The setting of the Nepali temple today is clearly urban and it is in this urban setting, in the crossroads created by streets and the spaces and squares they create, that the temple and its form come to life. A study of the urban development pattern of the Kathmandu Valley shows that both the temple and its setting derive from a more than a 2000-year-old history of urbanisation. The form of the city itself was mediated principally by temples and their associated rituals. That such should have been the case with Lichchhavi towns is understandable, given the classical Hindu knowledge and practices in city planning and patterning that they would have brought from their background in the Gangetic plains.
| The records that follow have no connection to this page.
Relaxed structures: GeSb2Se2Te2

A uniaxial stress strained a sheet of GeSb2Se2Te2 along a shortest lattice vector. Positive strain is tensile. The atoms and the rest of the lattice relaxed, so that the only stress is the imposed one.

A sheet of GeSb2Se2Te2, +0.75% uniaxial strain along a shortest lattice vector, relaxed in PBEsol (GPAW):
7
Lattice="4.0908 0 0 -2.0454 3.5093 0 0 0 23.8763" pbc="T T F"
Se 0 0.025 6.57
Sb 2.045 1.193 8.061
Te 0 2.348 10.105
Sb 2.045 3.506 12.169
Te 2.045 1.16 13.979
Ge 0 2.318 16.085
Se 2.045 3.487 17.273

A sheet of GeSb2Se2Te2, +1.5% uniaxial strain along a shortest lattice vector, relaxed in PBEsol (GPAW):
7
Lattice="4.1213 0 0 -2.0606 3.5018 0 0 0 23.8763" pbc="T T F"
Se 0 0.051 6.583
Sb 2.061 1.213 8.069
Te 0 2.352 10.109
Sb 2.061 3.496 12.168
Te 2.061 1.147 13.973
Ge 0 2.291 16.078
Se 2.061 3.458 17.262

A sheet of GeSb2Se2Te2, +2.25% uniaxial strain along a shortest lattice vector, relaxed in PBEsol (GPAW):
7
Lattice="4.1517 0 0 -2.0759 3.4939 0 0 0 23.8763" pbc="T T F"
Se 0 0.076 6.596
Sb 2.076 1.233 8.077
Te 0 2.356 10.112
Sb 2.076 3.486 12.167
Te 2.076 1.134 13.967
Ge 0 2.264 16.072
Se 2.076 3.428 17.251

A sheet of GeSb2Se2Te2, +2.25% uniaxial strain along a shortest lattice vector, other dimensions held, relaxed in PBEsol (GPAW):
7
Lattice="4.1517 0 0 -2.0759 3.5164 0 0 0 23.8763" pbc="T T F"
Se 0 0.058 6.613
Sb 2.076 1.225 8.087
Te 0 2.364 10.117
Sb 2.076 3.51 12.166
Te 2.076 1.149 13.962
Ge 0 2.294 16.063
Se 2.076 3.467 17.235

Relaxed point defects in GeMnCoNi (F-43m)

Each is one defect in a periodic cell, named by the atoms that it adds and removes. Nearby atoms may have rearranged, and its site needn't be the most stable one. Unless it was free, the lattice is the bulk crystal's, which may come from another functional.

One Co vacancy (Co15Ge16Mn16Ni16, net moment 92.4 μB), relaxed in r2SCAN:
63
Lattice="-5.781 5.781 -5.781 5.781 5.781 -5.781 5.781 -5.781 -5.781" pbc="T T T"
Co 4.351 4.351 -15.894
Mn 2.898 2.898 -14.455
Co 4.32 1.442 -12.992
Co 1.442 4.32 -12.992
Ni 4.353 4.353 -13.024
Mn 5.784 2.898 -11.57
Ge 8.668 2.892 -11.564
Mn 2.898 5.784 -11.57
Ge 5.779 5.779 -11.558
Ge 2.892 8.668 -11.564
Ge 0.015 0.015 -11.547
Mn 2.808 0.083 -11.479
Mn 0.083 2.808 -11.479
Ge 2.876 2.876 -11.547
Co 4.32 -1.43 -10.12
Ni 4.381 1.445 -10.117
Co 7.226 1.445 -10.117
Ni 10.072 1.445 -10.117
Co -1.43 4.32 -10.12
Co 4.32 4.32 -10.113
Ni 1.445 4.381 -10.117
Co 1.445 7.226 -10.117
Ni 1.445 10.072 -10.117
Mn 0.083 0.083 -8.754
Mn 2.808 2.808 -8.754
Mn 2.898 -2.893 -8.664
Ge 2.876 0.015 -8.686
Mn 5.784 -0.008 -8.664
Ge 8.668 -0.002 -8.67
Mn -2.893 2.898 -8.664
Ge 0.015 2.876 -8.686
Ge 5.785 2.892 -8.67
Mn -0.008 5.784 -8.664
Ge 2.892 5.785 -8.67
Mn 5.773 5.773 -8.674
Ge -0.002 8.668 -8.67
Co 4.351 -4.332 -7.211
Ni 4.353 -1.462 -7.209
Co 1.442 -1.43 -7.242
Co -1.43 1.442 -7.242
Ni 1.445 1.445 -7.181
Co 4.32 1.449 -7.242
Ni 7.226 1.445 -7.226
Co 1.449 4.32 -7.242
Ni 4.319 4.319 -7.243
Co -4.332 4.351 -7.211
Ni -1.462 4.353 -7.209
Ni 1.445 7.226 -7.226
Mn 2.898 -0.008 -5.778
Ge 5.779 0.004 -5.783
Mn -0.008 2.898 -5.778
Ge 2.892 2.892 -5.777
Mn 5.773 2.888 -5.789
Ge 0.004 5.779 -5.783
Mn 2.888 5.773 -5.789
Ni 1.445 -1.445 -4.336
Ni -1.445 1.445 -4.336
Co 1.445 1.445 -4.336
Ni 4.336 1.445 -4.336
Ni 1.445 4.336 -4.336
Ge 2.892 -0.002 -2.894
Ge -0.002 2.892 -2.894
Ni 1.445 1.445 -1.49
Relaxed structures: Au7In2Ga2

Hydrostatic pressure was applied to Au7In2Ga2. The atoms and the lattice relaxed at each pressure.

Au7In2Ga2 (C2/m), at 5 GPa, relaxed in PBEsol:
{"group": "C2/m", "cell": {"a": 11.889, "b": 8.768, "c": 4.151, "beta": 109.41}, "sites": [["Au", "2a", 0, 0, 0], ["Au", "4i", 0.0851, 0.5, 0.3426], ["Au", "8j", 0.1715, 0.2211, 0.1756], ["Ga", "4i", 0.2193, 0.5, 0.9798], ["In", "4h", 0, 0.2167, 0.5]]}

Au7In2Ga2 (C2/m), at 5 GPa, relaxed in r2SCAN:
{"group": "C2/m", "cell": {"a": 12.35, "b": 8.777, "c": 4.057, "beta": 108.14}, "sites": [["Au", "2a", 0, 0, 0], ["Au", "4i", 0.0865, 0.5, 0.3464], ["Au", "8j", 0.17, 0.2193, 0.1717], ["Ga", "4i", 0.2217, 0.5, 0.9853], ["In", "4h", 0, 0.2208, 0.5]]}

Au7In2Ga2 (C2/m), at 5 GPa, relaxed in HSE06:
{"group": "C2/m", "cell": {"a": 11.973, "b": 8.824, "c": 4.189, "beta": 109.09}, "sites": [["Au", "2a", 0, 0, 0], ["Au", "4i", 0.0871, 0.5, 0.3506], ["Au", "8j", 0.1714, 0.221, 0.1757], ["Ga", "4i", 0.2226, 0.5, 0.9928], ["In", "4h", 0, 0.2179, 0.5]]}

Au7In2Ga2 (C2/m), at 10 GPa, relaxed in PBEsol (doubtful: the cell's symmetry or starting geometry may have kept it from a lower structure):
{"group": "C2/m", "cell": {"a": 11.926, "b": 8.661, "c": 4.031, "beta": 109.28}, "sites": [["Au", "2a", 0, 0, 0], ["Au", "4i", 0.0877, 0.5, 0.8214], ["Au", "8j", 0.1711, 0.2192, 0.1671], ["Ga", "4i", 0.2279, 0.5, 0.4409], ["In", "4h", 0, 0.2205, 0.5]]}

Au7In2Ga2 (C2/m), at 10 GPa, relaxed in r2SCAN (doubtful: the cell's symmetry or starting geometry may have kept it from a lower structure):
{"group": "C2/m", "cell": {"a": 12.203, "b": 8.697, "c": 4.008, "beta": 109.0}, "sites": [["Au", "2a", 0, 0, 0], ["Au", "4i", 0.0875, 0.5, 0.3517], ["Au", "8j", 0.1703, 0.219, 0.1729], ["Ga", "4i", 0.2256, 0.5, 0.0028], ["In", "4h", 0, 0.2213, 0.5]]}

Au7In2Ga2 (C2/m), at 10 GPa, relaxed in HSE06 (doubtful: the cell's symmetry or starting geometry may have kept it from a lower structure):
{"group": "C2/m", "cell": {"a": 12.028, "b": 8.703, "c": 4.044, "beta": 109.12}, "sites": [["Au", "2a", 0, 0, 0], ["Au", "4i", 0.0929, 0.5, 0.8103], ["Au", "8j", 0.1711, 0.2182, 0.167], ["Ga", "4i", 0.2396, 0.5, 0.4182], ["In", "4h", 0, 0.2236, 0.5]]}

Au7In2Ga2 (C2/m), at 15 GPa, relaxed in PBEsol:
{"group": "C2/m", "cell": {"a": 9.443, "b": 9.27, "c": 4.813, "beta": 119.34}, "sites": [["Au", "2a", 0, 0, 0], ["Au", "4i", 0.1059, 0.5, 0.3806], ["Au", "8j", 0.1733, 0.246, 0.1759], ["Ga", "4i", 0.2087, 0.5, 0.9722], ["In", "4h", 0, 0.1775, 0.5]]}

Au7In2Ga2 (C2/m), at 15 GPa, relaxed in r2SCAN:
{"group": "C2/m", "cell": {"a": 9.495, "b": 9.324, "c": 4.819, "beta": 118.6}, "sites": [["Au", "2a", 0, 0, 0], ["Au", "4i", 0.103, 0.5, 0.3747], ["Au", "8j", 0.1741, 0.2458, 0.1773], ["Ga", "4i", 0.2081, 0.5, 0.9669], ["In", "4h", 0, 0.1758, 0.5]]}

Au7In2Ga2 (C2/m), at 15 GPa, relaxed in HSE06:
{"group": "C2/m", "cell": {"a": 9.588, "b": 9.335, "c": 4.818, "beta": 119.95}, "sites": [["Au", "2a", 0, 0, 0], ["Au", "4i", 0.1034, 0.5, 0.3766], ["Au", "8j", 0.1729, 0.2456, 0.1737], ["Ga", "4i", 0.2118, 0.5, 0.9768], ["In", "4h", 0, 0.1809, 0.5]]}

Surprisingly, what comes out of the analysis of records of the Lichchhavi themselves is that the Kirat society before their arrival was also quite urban and the Kathmandu Valley was already dotted with small but dense urban settlements. The small towns of the Kirat were also ritually mediated: the devakula temple and its counterpart pith had as strong and deterministic a role in defining the form of the town itself as the street patterns were for the Lichchhavi town. The inter-assimilation of the classical Hindu pattern and the Kirat pattern seem to have reinforced the Hindu idea of locating temples within or near the town as well as in natural ‘power places’ and tirthas and developed a unique set of locational and siting characteristics for temples in the Valley. A syncretism of the Kirat idea of godly spirits or energy resident at crossroads and the Hindu/Buddhist concept of planning a town in the cosmic image (and their technique of realising the concept through the patterning of intersecting streets) is behind the development of the crossroads of Kathmandu Valley towns as the key setting of temples.

Professor Sudarshan Raj Tiwari studied architecture and earned Bachelor’s degree from School of Planning and Architecture, New Delhi (University of Delhi) in 1973. He took his Master’s degree in Architecture from University of Hawaii, USA in 1977 specializing on housing in tropical countries. His interest drew him to the study of Nepali historical architecture, urbanism and culture, which led to a PhD from Tribhuvan University for his dissertation on ancient settlements of Kathmandu Valley in 1995. He has served in the faculty of Tribhuvan University’s Institute of Engineering for more than thirty years, and was Dean of the Institute of Engineering between 1988 and 1992. Prof Tiwari has worked at several world heritage sites such as Lumbini, Swoyambhu, Changunarayan and Bhaktapur Durbar Square.